Monroe Timberlake Ranch, Hereford, Texas, and the Rainbow Ranch, Deming, N.M., joined to win the championship title.

Third place went to the Driver Cattle Company of Garden City, Texas, and fourth place was the team of Wilson Cattle, Hereford, Texas, and T4 Cattle, Canyon, Texas.

En route to the runner-up title, the Arndt-Bailey team won the team penning and team branding events in the two-go-round, four-day rodeo competition.

Additionally, the team was second and 12th, respectively, in two go-rounds of wild cow milking, and placed tenth in the second go-round of stray gathering.

Other teams competing from Kansas were 2i Feeders, 4L & C Bar Cattle, Haden Ranch, Scribner Ranch& Haywire Cattle, and Stierwalt Ranch & Broken H Ranch, with divisions in Kansas and Oklahoma.

Each team won a Working Ranch Cowboys Association-sanctioned rodeo this year to qualify for the world competition.

As an all-around cowboy and a former circuit champion bronc rider in the Professional Rodeo Cowboys Association, Bailey represented his team in the ranch bronc riding at the championship on former National Finals Rodeo qualifying horses from the Vold Rodeo Company.

“I had a good horse in the first go-round and marked 75 points, and my second horse was going good for about 6-and-a-half seconds, until I got bucked off right before the whistle,” Bailey admitted. “It always concerns me that I’m letting my team down, when so much of the total outcome depends on the bronc riding scores.”

However, Bailey’s “top hand” ability was obvious as he worked closely with his teammates in both go-rounds of each of the other four events.

“I didn’t miss any of the loops when I threw, and I always try to be right on the cattle, when they have to be mugged or handled,” he noted.

Riding his sorrel gelding called Eddie, Bailey credited his horse for “being in the right place at the right time, and doing his part right, too.”

“Looking back, I didn’t do anything different than I do on the ranch.
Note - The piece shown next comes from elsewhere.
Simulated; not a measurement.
{"formula": "ZrV6Sn4", "space_group": "R-3m", "property": "relaxed structure and formation energy", "method": {"name": "r²SCAN", "program": "dft", "known_error": "On magnetic metals in our tests, it missed measured formation enthalpies by 0.08 eV per atom and volumes by 2% on average. Its competing phases and elements may have used any of our builds. Put on one zero, their energies agreed within 0.13 meV per atom in nine of ten, but about one magnetic run in fifty ended in another state."}, "notes": ["A learned potential took the relaxation's first steps, and DFT finished it. No distortion of lower symmetry was looked for, except any that an order of spins or orbitals brings, so the crystal may be unstable against one.", "The values with spin–orbit coupling rest on a further run, with no atom moved and the spins started along c. All the others leave it out.", "The hull is built from a list of measured and predicted phases of these elements, in the same method. Most of those were relaxed by a learned potential and then loosely by DFT, which in a few left the potential's cell as it was.", "In our tests the cohesive energies of 22 transition metals missed by 0.4 eV per atom on average, and a compound carries its elements' errors in proportion.", "The states at the Fermi level are averaged over about 0.1 eV.", "A label such as Sn1 counts that element's sites, in the structure's order.", "The formation energy is relative to ω-Zr (lower in r²SCAN than its usual form), bcc V and grey Sn.", "Our list of phases has no other structure of this formula, so none was compared.", "r²SCAN puts grey tin, the reference for Sn, about 0.1 eV per atom too far below white tin, the metal (against the real difference in Mehl et al., arXiv:2010.07168). So a metal's formation energy can be about 0.1 eV too high for each Sn atom, as our fit to measured intermetallics also finds, with a wide scatter. That changes its energy above the hull only where elemental Sn is a competing phase.", "r²SCAN can give a metal moments that are too large, or that the real one lacks, and can choose the wrong order."], "caution": "Some of these results are doubtful; see the notes after them.", "values": {"formation_energy_eV_per_atom": -0.211, "energy_above_hull_meV_per_atom": 39, "cohesive_energy_eV_per_atom": 4.46, "band_gap_eV": 0.0, "states_at_fermi_level_per_eV_per_atom": 0.44, "unenhanced_sommerfeld_coefficient_mJ_per_K2_per_mol_of_atoms": 1.05, "density_g_per_cm3": 7.57, "volume_Å3_per_atom": 17.38, "magnetic_order": "ferrimagnetic", "kind_of_order_is_decided_in_this_method": false, "net_moment_μB_per_formula_unit": 0.34, "formation_energy_with_spin_orbit_eV_per_atom": -0.211, "band_gap_with_spin_orbit_eV": 0.0, "states_at_fermi_level_with_spin_orbit_per_eV_per_atom": 0.44, "dimensions_of_bonding": 3, "is_polar": false, "nearest_neighbours_Å": {"V–V": 2.52, "V–Sn": 2.74, "Zr–Sn": 2.84}, "neighbours": {"Zr": "8 Sn (2 at 2.84 and 6 at 3.18 Å)", "V": "6 V (2 at 2.52, 2 at 2.98 and 2 at 3.04 Å) and 5 Sn at 2.74 to 2.82 Å", "Sn1": "9 V (3 at 2.74 and 6 at 2.81 Å) and 1 Zr at 2.84 Å", "Sn2": "6 V (3 at 2.80 and 3 at 2.82 Å), 3 Zr at 3.18 Å and 3 Sn at 3.18 Å"}, "shortest_distances_of_other_pairs_Å": {"Zr–V": 3.6}, "lowest_mixture_of_other_formulas": [{"formula": "V2Sn", "space_group": "I4/mmm", "share_of_atoms": 0.744, "formation_energy_eV_per_atom": -0.17, "structure_is_from": "OQMD"}, {"formula": "Zr5Sn4", "space_group": "P6_3/mcm", "share_of_atoms": 0.149, "formation_energy_eV_per_atom": -0.65, "structure_is_from": "the Materials Project"}, {"formula": "ZrV6Sn6", "space_group": "P6/mmm", "share_of_atoms": 0.107, "formation_energy_eV_per_atom": -0.241, "structure_is_by_analogy": true}], "energy_above_that_mixture_meV_per_atom": 39}, "structure": {"cell": {"a": 5.504, "c": 21.868}, "sites": [["Zr", "3a", 0, 0, 0], ["V", "18h", 0.1528, 0.8472, 0.4391], ["Sn", "6c", 0, 0, 0.13], ["Sn", "6c", 0, 0, 0.3295]], "relaxed_in": "r²SCAN", "before_relaxation": {"source": "a calculated one from the Open Quantum Materials Database", "space_group": "R-3m", "cell": {"a": 5.509, "c": 21.778}, "sites": [["Zr", "3a", 0, 0, 0], ["V", "18h", 0.147, 0.853, 0.4395], ["Sn", "6c", 0, 0, 0.1311], ["Sn", "6c", 0, 0, 0.3279]]}}, "notes_on_the_results": {"notes": ["The magnetic order is undecided, since the lowest states are too close to rank with confidence.", "In its magnetic order, a distortion strains the crystal by up to 0.4% and shifts atoms by up to 0.03 Å, which is averaged out in the structure that is given."]}, "run_times": {"relaxation_and_ground_state": ["The learned potential PET-OMat, first guess at the structure, which DFT may not use (11 atoms): 12 s on 4 vCPUs (Intel Xeon).", "r²SCAN single point, 7 runs (11 atoms): from 10 s (245 k-points, light settings) to 27 s (245 k-points, spin-polarised, light settings) on 4 vCPUs (AMD EPYC), summing to 1.9 min.", "r²SCAN single point, 14 runs (spin-polarised): from 11 s (11 atoms, 245 k-points, light settings) to 59 s (22 atoms, 128 k-points, light settings) on 16 vCPUs (AMD EPYC), summing to 6.4 min.", "r²SCAN relaxation, 4 runs (11 atoms, 196 k-points): from 8 s (6 steps) to 55 s (spin-polarised, 7 steps) on 16 vCPUs (AMD EPYC), summing to 87 s.", "r²SCAN single point (11 atoms, 4×4×4 k-mesh, spin-polarised): 62 s on 4 vCPUs (AMD EPYC).", "r²SCAN single point with band energies (11 atoms, 486 k-points, bands at 320 k-points, spin-polarised): 31 s on 16 vCPUs (AMD EPYC).", "r²SCAN single point with density of states (11 atoms, 98 k-points, 784-point k-mesh for the density of states, spin-polarised): 22 s on 16 vCPUs (AMD EPYC).", "r²SCAN+SOC single point with density of states (11 atoms, 98 k-points, 784-point k-mesh for the density of states): 84 s on 16 vCPUs (AMD EPYC).", "Together these used 2.9 vCPU-hours."]}}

I was just doing my job. Everybody on our team did their job,” Bailey evaluated his Amarillo performance.

Actually winning “Top Hand” titles isn’t anything new for Bailey as he was named “Top Hand” out of 20 teams at the 2012 All Around Ranch Rodeo Challenge in Glen Rose, Texas, where the Arndt-Bailey team was seventh this year after being first a year ago.

Additional handmade saddles were added to Bailey’s trophy collections following both of these ranch rodeos. At Amarillo, he also received an engraved-bit, embossed-silver-stirrups, a new hat and a year’s use of a new gooseneck trailer.

As event winners, each team member received trophy buckles as well as additional working-cowboy awards.

All members of the Arndt-Bailey team are ranch cowboys for their livelihood, and winning ranch rodeos is nothing new to them.

They have been the Kansas Ranch Rodeo Champions six of the past seven years and have competed at the world championship six years, too.

“We’ve been eighth, sixth, fifth, third last year, and second this year, so we’re shooting
for being world champions next year,” Top Hand Bailey forecasted.